A production  workshop where you can pick up film making skills will be followed by Stroud’s first Short Film Challenge and the best entries will be shown on the big screen.

For the first time the festival is running events outside the main fortnight and the next one of these is in conjunction with the Stroud Book Festival and Lansdown Film Club - Fahrenheit 451 on Sunday 5th November at 8.00

More events are planned in the run up to next year’s festival, to be announced here on our website and on Facebook and Twitter.

The festival greatly appreciates the support it has received from Stroud Town Council and the South West West Midlands Hub, part of the BFI’s Film Audience Network.

If you would like to be involved in the next festival,

you are welcome to contact us at

info@stroudfilmfestival.org

We’re delighted to announce that the next festival will take place

Sunday 4th to Sunday 18th March 2018

STROUD FILM FESTIVAL 2017

REVIEW

This year’s festival, the third, has been the most successful so far.

The Film Festival contained a broad mix of films and events which ran Sunday 5th - Sunday 19th March at venues across the town and beyond.
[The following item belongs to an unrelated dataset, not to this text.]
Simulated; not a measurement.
{"property": "segregation of a dopant, solute or vacancy to a planar fault", "host": "Ru", "host_structure": "hcp", "fault": "I1 stacking fault on (0 0 0 1)", "guest": "Ta on a site of Ru", "series": ["Guests on sites of Ru at the I1 stacking fault on (0 0 0 1) in hcp Ru"], "definition": "A segregation energy is that of the cell with the guest at a site, less that with it at the reference, 10.7 Å from the fault's middle. A negative one means that the fault binds the guest.", "method": "r²SCAN, with plane waves and PAW, in a fixed periodic cell of 132 sites, in which the faults lie 23 Å apart and the guest 9.4 Å from its images. The learned potential PET-MAD, which knows no charge, relaxed 15 starts, with the guest or its neighbours pushed off each site. r²SCAN relaxed every atom, from each ideal site, keeping each start's symmetry. The plane waves faded out smoothly about a cutoff of 450 eV, with Gaussian smearing of 0.2 eV, and energies are taken to zero width. It was relaxed on 4×4×1 k-points, and its energy is on 7×7×2. The DFT code's search for lower electronic states ran on each final structure, on the coarser mesh, and included magnetic ones. PBEsol and RPBE repeated the main sites as single points on r²SCAN's structures, at 360 and 360 eV. The structures were scaled by 0.996 for PBEsol and 1.011 for RPBE, which brings the pure host to that functional's own volume. There is no spin–orbit coupling, and no vibration or temperature. Neighbours are listed out to 3.22 Å, or to 1.22 times the nearest one's distance if that is more.", "known_errors": "No segregation energy has been checked directly. The changes that they imply in an intrinsic fault's energy missed their check against four measured alloys of Cu and Ag, with 5 to 10% of solute: all fell, as measured, but the median error was 75% (8 mJ/m²), and the three of Cu fell too far. Wider or longer cells, or denser k-meshes, moved the energies of ten substitutional solutes in nonmagnetic elemental metals by 0.005 eV (5%) on average, and at most by 0.02. Larger cells weren't tried in compounds. A search with three times the starts and no symmetry changed one of 13 cases drawn at random, none of them an interstitial, by over 0.01 eV. That was Ni in TiN, by 0.06, which can leave its site in several directions. A metal's expansion is an estimate, corrected by the finer mesh's stress and a guessed stiffness, and can differ by 0.05 Å from its relaxed structure's.", "segregation_energy_on_the_site_nearest_the_fault's_middle_eV": {"r2SCAN": -0.2, "PBEsol": -0.197, "RPBE": -0.182}, "agreement": "The methods agree on the sign. They span 0.018, or 9% of their mean size.", "sites": [{"height_ang": 0.0, "segregation_energy_eV": {"r2SCAN": -0.2, "PBEsol": -0.197, "RPBE": -0.182}, "r2SCAN": {"without_the_guest": {"stacking": "cubic", "neighbours_ang": "6 Ru at 2.673, 6 Ru at 2.704", "bader_charge_e": -0.01}, "neighbours_ang": "4 Ru at 2.697, 2 Ru at 2.702, 6 Ru at 2.752", "move_off_the_site_ang": 0.0, "bader_charge_e": 1.38, "segregation_on_the_coarser_mesh_eV": -0.202}}, {"height_ang": -2.17, "segregation_energy_eV": {"r2SCAN": -0.093, "PBEsol": -0.09, "RPBE": -0.086}, "r2SCAN": {"without_the_guest": {"stacking": "hexagonal", "neighbours_ang": "3 Ru at 2.622, 3 Ru at 2.673, 6 Ru at 2.704", "bader_charge_e": 0.0}, "neighbours_ang": "3 Ru at 2.672, 3 Ru at 2.714, 6 Ru at 2.727", "move_off_the_site_ang": 0.03, "bader_charge_e": 1.4, "segregation_on_the_coarser_mesh_eV": -0.116}}, {"height_ang": -4.28, "segregation_energy_eV": {"r2SCAN": -0.009}, "r2SCAN": {"without_the_guest": {"stacking": "hexagonal", "neighbours_ang": "3 Ru at 2.622, 3 Ru at 2.643, 6 Ru at 2.704", "bader_charge_e": 0.01}, "neighbours_ang": "3 Ru at 2.648, 3 Ru at 2.692, 6 Ru at 2.728", "move_off_the_site_ang": 0.02, "bader_charge_e": 1.41, "segregation_on_the_coarser_mesh_eV": -0.017}}, {"height_ang": -8.55, "segregation_energy_eV": {"r2SCAN": 0.015}, "r2SCAN": {"without_the_guest": {"stacking": "hexagonal", "neighbours_ang": "3 Ru at 2.641, 3 Ru at 2.649, 6 Ru at 2.704", "bader_charge_e": 0.0}, "neighbours_ang": "1 Ru at 2.673, 5 Ru at 2.680, 6 Ru at 2.730", "move_off_the_site_ang": 0.01, "bader_charge_e": 1.4, "segregation_on_the_coarser_mesh_eV": 0.006}}, {"height_ang": -10.68, "role": "the reference", "stands_at_eV": 0.0, "r2SCAN": {"without_the_guest": {"stacking": "hexagonal", "neighbours_ang": "6 Ru at 2.640, 6 Ru at 2.704", "bader_charge_e": 0.0}, "neighbours_ang": "1 Ru at 2.669, 4 Ru at 2.676, 1 Ru at 2.681, 6 Ru at 2.729", "move_off_the_site_ang": 0.01, "bader_charge_e": 1.4}}], "change_in_the_fault's_energy_for_each_percent_of_those_sites_mJ_per_m2": {"about": "It's an estimate for dilute guests spread at random, with no segregation. One part sums the energies on the 5 atomic planes of Ru nearest the fault, and is uncertain by about 1.9, from the reference alone. The other is from the fault's own stress, as each per cent changes the lattice by +0.102%, taken as alike along all axes.", "r2SCAN": -8.8, "its_parts": {"from_the_sites": -10.2, "from_the_lattice": 1.4}}, "relaxation_volume_at_the_reference_from_the_cell's_pressure_r2SCAN_ang3": 4.1, "clean_fault_r2SCAN": {"energy_mJ_per_m2": 353, "expansion_along_the_normal_ang": 0.04, "volume_for_each_site_ang3": 13.52}, "perfect_crystal_r2SCAN": {"space_group": "P6_3/mmc (194)", "unstrained_cell_to_which_the_indices_refer": {"a_ang": 2.704, "b_ang": 2.704, "c_ang": 4.263, "alpha": 90.0, "beta": 90.0, "gamma": 120.0}, "bulk_modulus_at_fixed_shape_and_sites_GPa": 338}, "structures_r2SCAN": {"about": "The atoms are those nearest the guest, in Å from it, with z along the fault's normal.", "cell_ang": [[8.113, -4.684, 0.0], [0.0, 9.368, 0.0], [-1.352, 0.781, 23.483]], "at_a_height_of_0.0_ang": ["Ta 0.000 0.000 0.000", "Ru 0.003 1.575 -2.190", "Ru 1.363 0.791 2.190", "Ru -1.363 -0.791 -2.190", "Ru -0.003 -1.575 2.190", "Ru -1.370 0.791 2.190", "Ru 1.370 -0.791 -2.190", "Ru 2.751 0.001 0.001", "Ru 1.375 -2.383 0.001", "Ru -2.751 -0.001 -0.001", "Ru -1.375 2.383 -0.001", "Ru 1.377 2.385 0.000", "Ru -1.377 -2.385 0.000", "Ru 2.694 -1.555 2.168", "Ru -2.694 1.555 -2.168", "Ru -0.004 3.120 2.169", "Ru 2.703 1.556 -2.169", "Ru -2.703 -1.556 2.169", "Ru 0.004 -3.120 -2.169", "Ru 0.006 -0.004 -4.274", "Ru -0.006 0.004 4.274", "Ru 1.345 -3.899 2.179", "Ru -1.345 3.899 -2.179", "Ru 1.355 3.899 -2.179", "Ru 2.700 3.123 2.179", "Ru -2.700 -3.123 -2.179", "Ru -1.355 -3.899 2.179", "Ru 2.709 -3.123 -2.178", "Ru 4.059 -0.784 -2.178", "Ru -4.059 0.784 2.178"], "at_the_reference": ["Ta 0.000 0.000 0.000", "Ru -1.364 0.787 2.155", "Ru 1.375 0.788 2.154", "Ru 0.005 -1.585 2.154", "Ru 1.364 0.793 -2.164", "Ru -0.005 -1.577 -2.164", "Ru -1.371 0.792 -2.164", "Ru 1.356 2.368 -0.005", "Ru -1.372 -2.358 -0.005", "Ru 2.729 -0.010 -0.005", "Ru 1.373 -2.358 -0.005", "Ru -2.729 -0.010 -0.006", "Ru -1.356 2.368 -0.006", "Ru -2.697 -1.564 2.125", "Ru 0.006 3.117 2.125", "Ru 2.698 -1.558 -2.135", "Ru -2.706 -1.558 -2.135", "Ru 2.709 -1.564 2.126", "Ru -0.003 3.122 -2.135", "Ru 0.005 -0.003 4.253", "Ru -0.009 0.005 -4.254", "Ru -4.051 0.780 2.131", "Ru -2.701 3.118 2.131", "Ru 2.712 3.118 2.131", "Ru 4.052 0.785 -2.140", "Ru -1.344 -3.908 2.131", "Ru 1.346 -3.902 -2.140", "Ru 1.355 -3.908 2.130", "Ru -2.710 3.124 -2.141", "Ru 4.055 2.341 -0.006"]}, "run_times": ["r²SCAN relaxation of the perfect crystal, in the DFT code (2 atoms): 19 s on 8 vCPUs (AMD EPYC).", "r²SCAN relaxation of a fault, with single points of it and of the perfect crystal, in the DFT code (11 atoms): 214 s on 16 vCPUs (AMD EPYC).", "a search of a guest's sites and forms on the learned potential PET-MAD (132 atoms): 48 s on 16 vCPUs (AMD EPYC).", "r²SCAN runs of the wide cell without a guest, in the DFT code, 2 runs (132 atoms): 147 to 324 s each on 16 vCPUs (AMD EPYC).", "r²SCAN relaxation and single point of a guest at one site, in the DFT code, 5 runs (132 atoms): 2,166 to 3,500 s each on 16 vCPUs (AMD EPYC).", "PBEsol search for the perfect crystal's volume, in the DFT code (2 atoms): 7 s on 8 vCPUs (AMD EPYC).", "PBEsol single points on r²SCAN's structures, in the DFT code, 3 runs (132 atoms): 849 to 1,536 s each on 16 vCPUs (AMD EPYC, Intel Xeon).", "RPBE search for the perfect crystal's volume, in the DFT code (2 atoms): 9 s on 8 vCPUs (AMD EPYC).", "RPBE single points on r²SCAN's structures, in the DFT code, 3 runs (132 atoms): 602 to 1,792 s each on 16 vCPUs (AMD EPYC)."]}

Following the success of the first two festivals, this year's again aimed to appeal to a wide range of film tastes through the diversity of its programme.

The structure of the festival remained as a collaboration between venues and organisations, with a core group containing representatives from each, alongside people working on publicity and co-ordination. This year for the first time, two community led events formed part of the festival programme.

This year’s festival focused on two things: film related events, like the event exploring Stroud’s animation history with an evening of films by Halas and Batchelor. Classic short animations and the feature ‘Animal Farm’, all made in Stroud, were screened at a Stroud Film Society event introduced by Vivien Halas. The capacity audience included people connected with the studios themselves, whilst Stroud Museum simultaneously curated an exhibition about Stroud’s animation past.

The festival’s other focus was on newly released films like ‘Toni Erdmann’, the award winning comedy which was screened at the Electric Cinema, Wotton-under-Edge, a partner in the festival for the first time this year.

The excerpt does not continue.